Chris
Harrison

Search Clock

I was curious about how people used the internet. Specifically, I wanted to see how internet behavior changed over the course of a day. Search engines are the gateway to the internet for most people, and so search queries provide insight into what people are doing and thinking. I had several assumptions before I started:

  • Overall, internet usage is highest during the day, tapers off at night, and reaches a lull in the early morning hours.
  • People search for information during the workday (8-6ish)
  • People socialize or look for information of personal interest when they get home from work. (6ish to midnight)
  • People look for entertainment (often of the sexual variety) late at night and into the wee hours. (midnight-6am)

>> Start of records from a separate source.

Computed values

With RPBE, we obtain for a near-interface Ge dangling bond backed by three Ge, HfO2 on Ge(001) (0.7 Å into the Ge from interface 2, the lower (001) face of Ge against HfO2, total charge 0, reaction: Ge• + H2 → Ge-H + H) (remark: one path at one site in one model; the released atom ends up bonded, not free; an end point may not be fully relaxed; more than one step, with one saddle converged; not checked against measurements) an Ea,fwd of 0.88 eV.
With r²SCAN+rVV10, we obtain for HfO2 in the monoclinic P21/c phase (at zero stress) a pseudocubic lattice parameter, shortest axis of 5.090 Å, a middle pseudocubic lattice parameter of 5.184 Å and a longest pseudocubic lattice constant of 5.261 Å.
Calculations on MoO2Cl2 adsorbed on a full inhibitor layer of aniline (bound by aniline → C6H6N* + ½ H2; 1.9 per nm²), less one molecule per cell, on clean ruthenium (0001) surface (1.57 nm² supercell) with r²SCAN+rVV10 yield a shortest Cl–Ru distance between the molecule and the surface (Cl in the molecule, Ru in the surface) of 2.41 Å, a shortest O–Ru distance between the molecule and the surface (O in the molecule, Ru in the surface) of 2.04 Å, a shortest Mo–Ru distance between the molecule and the surface (Mo in the molecule, Ru in the surface) of 2.48 Å, a z(Mo, precursor) − z(top heavy atom, undisturbed layer) of 0.0 Å and a Bader charge of the adsorbate of -1.00 e.
Calculations on Pt on Ru's site in RuSi in Pm-3m with r²SCAN + defect scattering theory (remark: not checked against measurements; may not be converged with the cell's size; spin-orbit coupling would change it) yield a residual resistivity per atomic percent in the dilute limit of 1.61 μΩ cm per at.%.
Calculations on Co on Mo's site in 2H-MoS2 in P63/mmc with HSE06 (remark: this method missed its lab check on levels) yield a zero-phonon line (ZPL) for hole capture at q = -2 of 1.00 eV, a dFC (hole capture, initial charge state -2) of 0.04 eV, a photoluminescence peak energy for radiative recombination of a valence-band hole with the defect in charge state -2 of 0.95 eV and an emission linewidth at 300 K for hole capture by the -2 charge state of 0.11 eV.
Calculations on an adlayer of MoCp on Si-terminated tetragonal MoSi2(112) (surface cell area 1.24 nm²) with optB88-vdW//rev-vdW-DF2 (remark: not checked against measurements; a forced packing, past saturation) yield an average formation energy per adsorbate at a coverage of 4.8 nm⁻², relative to bulk Mo and gas-phase CH4 and H2 of 4.69 eV.
Calculations on the gas-phase dissociative electron attachment e⁻ + AlCpCl → AlCl⁻ + Cp with PBE0-D3(BJ)//ωB97X-D3(BJ) (remark: not checked against measurements) yield a thermochemical threshold Eth(0 K) of 1.47 eV.
Calculations on an O atom (neighbours Ga at 1.94 Å (which has 5 O), Zn at 2.01 Å (4 O), In at 2.12 Å (5 O), In at 2.20 Å (5 O); 3.3 Å from the defect) at interstitial H (charge -1; as H on metal; nearest metals Zn at 1.6 Å, Zn at 1.7 Å, In at 3.2 Å, In at 3.4 Å and Zn at 3.4 Å) in low-density a-InGaZnO4 (ρ = 5.53 g/cm³) with HSE06 ΔSCF on r²SCAN geometries (remark: not checked against measurements; a learned potential made the glass; usually not the lowest form at this charge; without the cell's charged background, about 0.2 eV higher per unit of positive charge) yield a ΔBE(O 1s) relative to the O mean in the defect-free film of -0.06 eV.
Calculations on the reaction O-H* + Cu(acac)2 → O-Cu(acac)* + Hacac (first ligand exchange) on hydroxylated (101) surface of α-cristobalite SiO2, 4.9 OH nm⁻², all single silanols (1.63 nm² surface cell) with ωB97M-V//r²SCAN+rVV10 (remark: not checked against measurements) yield a precursor-state adsorption energy before reaction (negative = bound) of -1.44 eV, a reaction energy from separated reactants to separated products of 0.11 eV, an E(separated products, best site found) − E(separated reactants) of 0.05 eV, an energy of reaction from isolated reactants to adsorbed products, before any product desorbs of -1.11 eV and an E_des (product) of 1.22 eV.
Calculations on the complex formed by substitutional N and substitutional Au in diamond cubic Si in No. 227 (-1 charge state, S = 1/2, symmetry close to Cs) with r²SCAN on HSE06 geometries yield a summed spin population Σρ(Au) of 0.20 electrons, a summed spin population Σρ(N) of 0.01 electrons and a summed spin population Σρ(Si) of 0.80 electrons.
With ωB97M-V/SMD//B3LYP-D4, we obtain for transition state 2 of the Ge(OH)3-OGeH3 + HF2⁻ reaction in aqueous solution (Ge–O scission, cluster model of GeO2) (3 further explicit waters, etchant at 1 mol/L, associative path; at this point: H transfer) a Wiberg bond index of the Ge–O bond to the leaving group of 0.51, an intrinsic atomic orbital (IAO) charge on the Ge center of 1.75 e and an IAO-derived partial atomic charge on the O being displaced of -0.86 e.
With r²SCAN, we obtain for nitrogen vacancy near the Si3N4/Si(111) interface (4.2 Å into a-Si3N4 from interface 2, 3 Si neighbors (EF = E_VBM of Si, μ set by N2 molecules)) (remark: one site in one model; includes a wider rearrangement of the stack; not checked against measurements) a formation energy, charge state +1 of 2.18 eV.
Calculations on one HF molecule in Si32P4O74 supercell representing PSG with Si/P = 8 (single-cell bottleneck in a ring containing 6 silicon, 2 phosphorus and 8 oxygen atoms, center-to-nearest-atom distance 2.18 Å in the pristine glass, closest approach 1.66 Å between H and O) with transition-state theory on r²SCAN+rVV10 (remark: not checked against measurements; the glass is a bond-switching model; may hold only below about 10^-1 Pa; uncertain by an order of magnitude or more; a real film may be far more permeable) yield a log10 of that cell's dilute-gas permeability in mol/(m s Pa) at 25 °C of -17.5.
Calculations on C incorporated on the P sublattice in zinc blende InP in No. 216 (-1 charge state, 1 × 10²⁰ defects per cm³, excluding phonon scattering by free carriers) with r²SCAN + T-matrix and Boltzmann transport (remark: this method missed its lab check on dopants that give free carriers; the defect's scattering is probably a little low) yield an average phonon-defect scattering rate at 0.5 THz due to force-constant changes only of 0.0038 ns⁻¹, an average phonon-defect scattering rate at 1 THz due to force-constant changes only of 0.17 ns⁻¹, an average phonon-defect scattering rate at 1.5 THz due to force-constant changes only of 4.2 ns⁻¹, an average phonon-defect scattering rate at 2 THz due to force-constant changes only of 27 ns⁻¹ and an average phonon-defect scattering rate at 3 THz due to force-constant changes only of 90 ns⁻¹.
Calculations on H2O on Ge(111) whose top Ge atoms each carry one Cl (non-dissociative adsorption, θ = 0.80 nm⁻²) with RPBE-D3//r²SCAN+rVV10 (remark: not checked against measurements) yield an energy of adsorption, negative when adsorption is favorable of -0.14 eV.
With r²SCAN, we obtain for an In atom (bonded to 4 O and 1 H; to 4 O without the defect; 1.97 Å from the defect) at interstitial H (charge -1; as H on metal; nearest metals Zn at 1.7 Å, In at 2.0 Å, Zn at 2.5 Å, Ga at 3.1 Å and Zn at 3.1 Å) in In-Ga-Zn oxide (amorphous, 1:1:2 metal atomic ratio) (remark: such values missed their lab check, which had only other elements; a learned potential made the glass; usually not the lowest form at this charge; the sign means little, as η is near 1) a quadrupole coupling constant C_Q of ¹¹⁵In of 206 MHz and an electric-field-gradient (EFG) asymmetry η of 0.95.
With binary-encounter-Bethe (BEB) theory on Hartree-Fock orbitals with an ωB97M-V threshold, we obtain for gaseous SnCl3(OCH2CF3) (name: trichloro(2,2,2-trifluoroethoxo)tin) (remark: not checked against measurements) a total electron-impact ionization cross section at 12 eV of 0.136 Å², a total electron-impact ionization cross section at 15 eV of 1.34 Å², a total electron-impact ionization cross section at 20 eV of 4.90 Å², a total electron-impact ionization cross section at 30 eV of 10.9 Å², a total electron-impact ionization cross section at 50 eV of 16.8 Å² and a total electron-impact ionization cross section at 70 eV of 18.6 Å².
Calculations on oxygen vacancy (V_O) close to the interface between amorphous SiO2 and amorphous InGaZnO4 (6.3 Å into the amorphous InGaZnO4 from interface 2, total charge 0, reaction: the O vacancy + H2 → 2 H on its cations) with HSE06 (remark: one path at one site in one model; an end point may not be fully relaxed; the products have a lower arrangement; not checked against measurements) yield a FS energy referenced to the separated reactants, neutral site and gas-phase H2 of 0.53 eV.
Calculations on a Mo atom (in C6MoO6; bonded to 6 C) of reacted Mo(CO)6 (turned into C6H2MoNO6 (with NH2 from the slab, on Si)) on a-Si3N4 with 4.3 NH2/nm² and 4.3 NH/nm² (θ = 0.86 nm⁻²) with r²SCAN ΔSCF on r²SCAN+rVV10 geometries (remark: its lab check passed, but had no case like this; one small patch, and a learned potential made the glass; the surface is metastable, as it has a lower form; its calibration, in a metal, may not carry over; other products may be lower; less sure for a transition metal in a compound) yield a Mo 3d5/2 core-level binding energy (CLBE, from the surface's pre-adsorption vacuum level, aligned to one measured peak) of 232.08 eV.
Calculations on gaseous ZnEt(CF3) (name: ethyl(trifluoromethyl)zinc) with ωB97X-D3(BJ) yield a center-to-ligand d_min(Zn–C) of 1.940 Å, a maximum centre-to-ligand Zn–C distance of 1.998 Å and a C–Zn–C angle of 179 deg.
With HSE06 on r²SCAN geometries, we obtain for an In atom (bonded to 5 O and 1 H; to 5 O without the defect; 2.17 Å from the defect) at interstitial H (charge -1; as H on metal; nearest metals In at 2.1 Å, In at 2.2 Å, In at 2.2 Å, In at 2.9 Å and Zn at 2.9 Å) in In-Ga-Zn oxide (amorphous, 5:1:6 metal atomic ratio) (remark: such values missed their lab check, which had only other elements; a learned potential made the glass; usually not the lowest form at this charge) a quadrupole coupling constant C_Q of ¹¹⁵In of -106 MHz.
Calculations on dissociative electron attachment to gas-phase SiH3(NiPr2) yielding SiH2(NiPr2)⁻ + H with PBE0-D3(BJ)//ωB97X-D3(BJ) (remark: not checked against measurements) yield a thermochemical threshold Eth(0 K) of 2.56 eV.
Calculations on the reaction Al(CH3CH(CH2)CH3)3F* → Al(CH3CH(CH2)CH3)3* + F* on Al/Ir-terminated IrAl(110) with r²SCAN+rVV10//rev-vdW-DF2 (remark: this method puts whole depositions too far uphill; a bond is so stretched that an adsorbate may be little more than its pieces) yield a surface reaction energy ΔE, each adsorbate in its own cell of 0.80 eV.
Calculations on CaHfO3 with the perovskite structure (Pnma, cell relaxed at zero pressure, pseudocubic frame with a ≤ b ≤ c) with PBEsol on r²SCAN+rVV10 geometries (remark: not checked against measurements) yield an a-axis Born effective charge averaged over the Ca atoms of 2.36 e, a bb component of the Born effective charge tensor averaged over Ca sites of 2.45 e, a site-averaged BEC of Ca along c of 2.45 e, an a-axis Born effective charge averaged over the Hf atoms of 5.55 e, a bb component of the Born effective charge tensor averaged over Hf sites of 5.63 e and a site-averaged BEC of Hf along c of 5.63 e.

I was curious to see if data from search engines would support my anecdotal observations. I built a simple clock-like visualization that displays the top search terms over a 24-hour period. Displaying search terms in a cyclical layout (like a clock) allows continuous examination of trends that would otherwise be broken up. The data I had access to was both large and noisy. In response, I combined hourly data into week or year averages. All search strings were broken up into single words (period, commas and similar were considered whitespace as well). This helped pool frequent terms, and better illuminate search motivation (e.g. “information about taxes” and “information about chinchillas” counted as two hits for "information"). The top five search terms were shown for each hour, sized to reflect their relative frequency (larger = more popular). A list of stop words was developed to eliminate uninteresting terms (e.g. that, for, an, not, free). I have not modified the data in any way – you see it as it is.

Some might be wondering if international users in different time zones impacted the search distribution. This is probably true. However, my guess is that most users were based in North America (especially for Magellan in the late 90s and AOL in general). The data seems to support this as well, with search activity slowing down at night (western hemisphere time).

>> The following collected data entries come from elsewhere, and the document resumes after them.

Computed values

1. hexagonal Al₂AuAgO₄ (P6̄m2), under uniaxial strain of +2% in the [0001] direction: PET-OMat-S (machine-learned potential) ΔE vs. the undeformed cell 5.805 meV atom⁻¹, longitudinal stress in uniaxial tension (+) or compression (−) 7.958 GPa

First-principles data

Q: What does DFT (LDA) give for TaMo5 intermetallic in Cmmm?
A: The density of states N(E) averaged over approximately EF ± 0.2 eV is 0.523 states/eV per atom.

Task: estimate the DFT-r2SCAN result for ordered Sc0.5In0.5N in Pmn2_1.
Answer: V/N 15.1 Å^3/atom

Task: estimate the DFT-r2SCAN result for BaCuGa intermetallic in P-6m2.
Answer: V/N 26.7 Å^3/atom

Task: estimate the BEEF-vdW result for Ga2SeTeS in Cc.
Answer: hole effective mass mh* harmonically averaged over directions 0.989 m0 and formation energy referenced to the Imm2 phases of Ga2SeTe2 and Ga2SeS2 18.07 meV atom⁻¹

Q: What does DFT-PBEsol give for the potassium sodium thallium chloride KNa2TlCl4 in P2/m?
A: The bulk modulus B is 23 GPa.

Task: estimate the MACE-MPA-0 (machine-learned potential) result for CrCu5 intermetallic in P4/mmm (remark: not the ground state).
Answer: lowest ω_opt(Γ) (< 0 if imaginary) 78.49 cm-1

Task: estimate the MS-PBEl result for the magnesium yttrium lutetium oxide MgYLu2O in P4/mmm.
Answer: E_form -1.12 eV atom⁻¹

Task: estimate the PET-OMAD-S (machine-learned potential) result for Mg2NiCu intermetallic in Fm-3m.
Answer: arithmetic mean of the Voigt and Reuss shear moduli 33.51 GPa, Young's modulus E in the Hill approximation 88.60 GPa, C11 97.40 GPa, C12 75.78 GPa, C44 68.12 GPa and isotropic Poisson ratio (VRH) 0.322

Task: estimate the DFT-r2SCAN result for the calcium gold germanide CaAu2Ge2 in I4/mmm.
Answer: product of resistivity and electron mean free path along the c direction 10.69 10⁻¹⁶ Ω m²

Q: What does DFT (LDA) give for VNi3 intermetallic in I4/mmm (lattice parameters set to TaNi3 values) (remark: doubtful: the average over energy may be far from the value at the Fermi level itself, and can even change the other way)?
A: The density of states N(E) averaged over approximately EF ± 0.2 eV is 0.775 states/eV per atom.

Task: estimate the optB88-vdW result for LiCdPSe4 in I-4.
Answer: bulk modulus B 24 GPa

Q: What does DFT-r2SCAN give for In2Al2NP3 in Pmm2 (-3% uniaxial strain along [010])?
A: The calculated bandgap is 0.47 eV.

Task: estimate the DFT (LDA) result for CsK3Pb4O6 in R3.
Answer: conduction-band effective mass 0.44 m0

Task: estimate the MACE-MPA-0 (machine-learned potential) result for TaMo3 in Immm (+1.5% shear strain between [010] and [001]).
Answer: lowest ω_opt(Γ) (< 0 if imaginary) 154.8 cm-1

Task: estimate the DFT-r2SCAN result for W2AgRh intermetallic in Pmm2 (lattice parameters set to W2IrRh values).
Answer: λe-ph 0.502 and electronic MFP λe (T = 300 K) 5.209 nm

Experimentally, AlPO4 (phase not stated) has a formation enthalpy of -1733.8 kJ/mol (single crystal, 298 K).
Q: What does MACE-MPA-0 (machine-learned potential) give for AlPO4 in I-4?
A: The E_form is -2.84 eV atom⁻¹.

Task: estimate the DFT-HSE06 result for ordered Mg0.6Zn0.4O in C2/m (ε_biax = -0.75% in the (010) plane).
Answer: calculated direct gap Eg,dir 4.949 eV, E_strained − E_unstrained 1.264 meV atom⁻¹ and mean in-plane normal stress in the tension-positive convention -2.876 GPa

Task: estimate the DFT-PBEsol result for NaLi3O2 in Pn-3m.
Answer: maximum zone-centre vibrational frequency of the computational cell 574.8 cm-1, arithmetic mean of the Voigt and Reuss shear moduli 15.06 GPa, Young's modulus E in the Hill approximation 42.18 GPa and isotropic Poisson ratio (VRH) 0.401

Q: What does DFT-PBEsol give for InGaPAs in P3m1?
A: The Debye temperature from elastic constants is 307.2 K.

Q: What does MACE-MPA-0 (machine-learned potential) give for V3In intermetallic in Pm-3n (remark: doubtful: the cell is unstable against strain in DFT)?
A: The bulk modulus B is 150 GPa.

Q: What does mBEEF give for Cr2Zn intermetallic in I4/mmm (lattice parameters set to Cr2Al values)?
A: The calculated bandgap is 0.00 eV.

Task: estimate the DFT-r2SCAN result for In4NPAs2 in R3m.
Answer: unit-cell edge length a 4.090 Å, lattice parameter c 40.38 Å, density ρ 5.571 g/cc, average distance from each atom to its closest neighbor 2.441 Å, shortest bond length from P to its first coordination sphere 2.524 Å and first-shell P bond distance (max.) 2.562 Å

Task: estimate the r2SCAN+SOC result for the ruthenium palladium oxide RuPdO4 in Cmmm.
Answer: density of states N(E) averaged over approximately EF ± 0.4 eV 0.561 states/eV per atom

When CaSnN2 (R-3m) is measured, the band gap is 2.3 eV (UV-vis diffuse reflectance).
Task: estimate the DFT-PBEsol result for the calcium tin nitride CaSnN2 in I-42d.
Answer: calculated direct gap Eg,dir 1.283 eV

I ran the visualization with two unique data sets:

Magellan Voyeur Data Visualization

Magellan, search engine of yesteryear, offered a service called Voyeur, which displayed the last 10 search queries. Brian Amento of AT&T Labs archived this data in 10-minute intervals from 1997 to 2001. There are gaps in the data set from outages and changes to the Voyeur service. However, these events are assumed to be random, and thus have little impact on the distribution of search terms. Furthermore, because the data spanned a four-year period, I combined hourly data into yearly averages, which further helped to compensate for gaps and noise.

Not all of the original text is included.